Florida AG warns of commercial foreclosure crisis - Bizjournals.com
Florida AG warns of commercial foreclosure crisis - Bizjournals.com
A day doesn’t go by without some talk of the residential foreclosure crisis in the media. But the severity of that problem could be overshadowing yet a bigger problem looming on the horizon: commercial foreclosure.
Florida Attorney General and gubernatorial candidate Bill McCollum wrote a letter to Florida House Speaker Larry Cretul Friday bringing the potential commercial foreclosure crisis to the Legislature’s attention and sharing what his office has been doing about it since 2007.
“As I learn more about the potential for massive commercial real property mortgage foreclosures, I am convinced that swift legislative remedial action this legislative session would avert some of the more devastating consequences of such foreclosures,” McCollum wrote in the letter.
The Attorney General’s office created the Interagency Mortgage Crisis Task Force in 2008 designed to help educate and assist homeowners about to go into foreclosure. The task force has hosted community forums on the problem, providing distressed homeowners with access to lenders, counselors, voluntary bar associations, and state and federal housing and finance agencies.
However, commercial foreclosures have the chance to have an “even greater potential to negatively impact the state and national economies” over the next four years, McCollum said. Nearly $1.4 trillion in commercial real estate loans will reach the end of their terms between 2010 and 2014, and may spawn defaults, according to a February report of the Congressional Oversight Panel.
That could trigger economic damages to financial institutions, small business and families across the nation, McCollum said.
“As one of the largest markets in the nation for commercial real estate loans, Florida faces a significant risk of financial loss,” he said. “In anticipation of this crisis, the Legislature may wish to review current Florida law and the finding of the Congressional Oversight Panel.”
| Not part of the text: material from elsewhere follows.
First-principles data

Within HSE06, rhombohedral Ag$_9$Al$_5$Ga (R3, #146) (remark: doubtful) is found to have a density of states within about 0.4 eV of the Fermi energy of 0.228 states/eV per atom. tetragonal Pd$_9$Ta$_2$V (P4/mmm, #123) was studied in PBEsol, where its density of states within about 0.4 eV of the Fermi energy equals 0.892 states/eV per atom, its electron spin polarization in an energy window around E$_F$ equals 49.97 % and its highest spin magnetic moment among all atomic sites equals 2.164 μ_B. Within SG4, trigonal Nb$_2$SSe$_9$Sn$_3$ (P3m1, #156) is found to have a density of states within about 0.4 eV of the Fermi energy of 0.303 states/eV per atom. Within PBEsol, Ta9S8 (P1) is found to have a density of states within about 0.4 eV of the Fermi energy of 0.414 states/eV per atom. Within PBEsol, Tc3Si2Te6 (P-31c) (on the lattice of Mn3Si2Te6) (remark: doubtful: a missing or small moment may come from starting with too little spin, or none) is found to have a density of states within about 0.4 eV of the Fermi energy of 0.815 states/eV per atom. CuNiO2 (Pmmm) was studied in optPBE-vdW, where its density of states within about 0.4 eV of the Fermi energy equals 0.552 states/eV per atom. monoclinic Ag$_4$Ni$_7$ (C2/m, #12) was studied in PBEsol, where its density of states within about 0.4 eV of the Fermi energy equals 1.345 states/eV per atom, its electron spin polarization in an energy window around E$_F$ equals -50.43 % and its highest spin magnetic moment among all atomic sites equals 0.562 μ_B. tetragonal Ni$_3$Pb$_4$PdPt$_4$ (I4mm, #107) (+3% biaxial strain in (100), no Poisson relaxation) was studied in PBEsol, where its density of states within about 0.4 eV of the Fermi energy equals 0.889 states/eV per atom, its strain energy per atom equals 23.36 meV per atom and its avg. in-plane stress (+ = tension) equals 6.466 GPa. Within HISS+SOC, ordered NbS0.5Se0.5Te (No. 156) (-0.5% biaxial strain in the (0001) plane) is found to have a density of states within about 0.4 eV of the Fermi energy of 0.468 states/eV per atom. tetragonal Co$_8$Ta$_2$TiW (P-4m2, #115) (pressure: 4 GPa) was studied in r2SCAN, where its density of states within about 0.4 eV of the Fermi energy equals 1.056 states/eV per atom, its electron spin polarization in an energy window around E$_F$ equals -12.77 % and its highest spin magnetic moment among all atomic sites equals 1.508 μ_B. Within HSEsol, tetragonal AuSb$_2$U (P4/nmm, #129) (+3% equibiaxial strain in (001)) is found to have a density of states within about 0.4 eV of the Fermi energy of 0.472 states/eV per atom. rhombohedral N$_7$Ru$_3$Ti$_2$Zr$_2$ (R3m, #160) was studied in r²SCAN+SOC, where its density of states within about 0.4 eV of the Fermi energy equals 0.282 states/eV per atom. Within r2SCAN, monoclinic AgCo$_2$In$_4$Ti$_4$ (P2/m, #10) (+2.4% biaxial strain in (001), no Poisson relaxation) (remark: doubtful: the average over energy may be far from the value at the Fermi level itself, and can even change the other way) is found to have a density of states within about 0.4 eV of the Fermi energy of 0.671 states/eV per atom. cubic CrSn$_{12}$ (Im-3, #204) was studied in HSE12s, where its density of states within about 0.4 eV of the Fermi energy equals 0.461 states/eV per atom, its electron spin polarization in an energy window around E$_F$ equals 3.50 % and its highest spin magnetic moment among all atomic sites equals 4.435 μ_B. Within r²SCAN+D3(BJ)-ATM+SOC, orthorhombic PtSiTa (Pnma, #62) (-0.75% equibiaxial strain in (001)) is found to have a density of states within about 0.4 eV of the Fermi energy of 0.479 states/eV per atom, a strain energy per atom of 1.898 meV per atom and an avg. in-plane stress (+ = tension) of -2.742 GPa. Within r2SCAN, tetragonal Fe$_2$O$_9$Sr$_3$Ti (P4/mmm, #123) is found to have a density of states within about 0.4 eV of the Fermi energy of 0.109 states/eV per atom, an electron spin polarization in an energy window around E$_F$ of 26.26 % and a highest spin magnetic moment among all atomic sites of 3.409 μ_B. Within vdW-DF-cx, orthorhombic Cr$_2$Hf$_3$In$_3$ (Immm, #71) (FM ordering) is found to have a density of states within about 0.4 eV of the Fermi energy of 0.871 states/eV per atom, an electron spin polarization in an energy window around E$_F$ of -18.48 % and a highest spin magnetic moment among all atomic sites of 1.970 μ_B. Cu9In2Ge (P4/mmm) was studied in r2SCAN, where its density of states within about 0.4 eV of the Fermi energy equals 0.276 states/eV per atom. Ti2Ir2CoCuAl2 (No. 115) (spins parallel) was studied in r2SCAN, where its density of states within about 0.4 eV of the Fermi energy equals 0.468 states/eV per atom, its electron spin polarization in an energy window around E$_F$ equals 33.38 % and its highest spin magnetic moment among all atomic sites equals 1.465 μ_B. tetragonal Mn$_3$Ni (P-4m2, #115) (at the lattice parameters of Mn$_3$Rh) was studied in PBEsol, where its density of states within about 0.4 eV of the Fermi energy equals 1.194 states/eV per atom and its highest spin magnetic moment among all atomic sites equals 2.383 μ_B. Within GFN1-xTB (tight binding), orthorhombic Ge$_{11}$Sn (C222, #21) is found to have a density of states within about 0.4 eV of the Fermi energy of 0.064 states/eV per atom. Within HSE06, cubic O$_3$PbSn (Fd-3m, #227) (pressure: 2 GPa) is found to have a density of states within about 0.4 eV of the Fermi energy of 0.374 states/eV per atom. orthorhombic AuCu$_2$GaTe$_4$ (Fmm2, #42) was studied in r²SCAN+SOC, where its density of states within about 0.4 eV of the Fermi energy equals 0.511 states/eV per atom. Within MS-PBEl, tetragonal CdCrGa$_2$Rh$_4$ (P4/mmm, #123) (remark: doubtful: the average over energy may be far from the value at the Fermi level itself, and can even change the other way) is found to have a density of states within about 0.4 eV of the Fermi energy of 0.431 states/eV per atom.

Other large states with similar demographic and growth issues already have put laws in the book that could ease the pain of commercial foreclosures. Florida should look at those laws to emulate here, McCollum said.
One example of the laws passed in other states is the “one action” rule where all claims can be consolidated into a single action or lawsuits seeking relief from borrowers personally before proceeding against the collateral can be prohibited. Other laws seek to establish a clear methodology for deficiency judgments, right of redemption and foreclosure defenses so that there are no ambiguities in the process.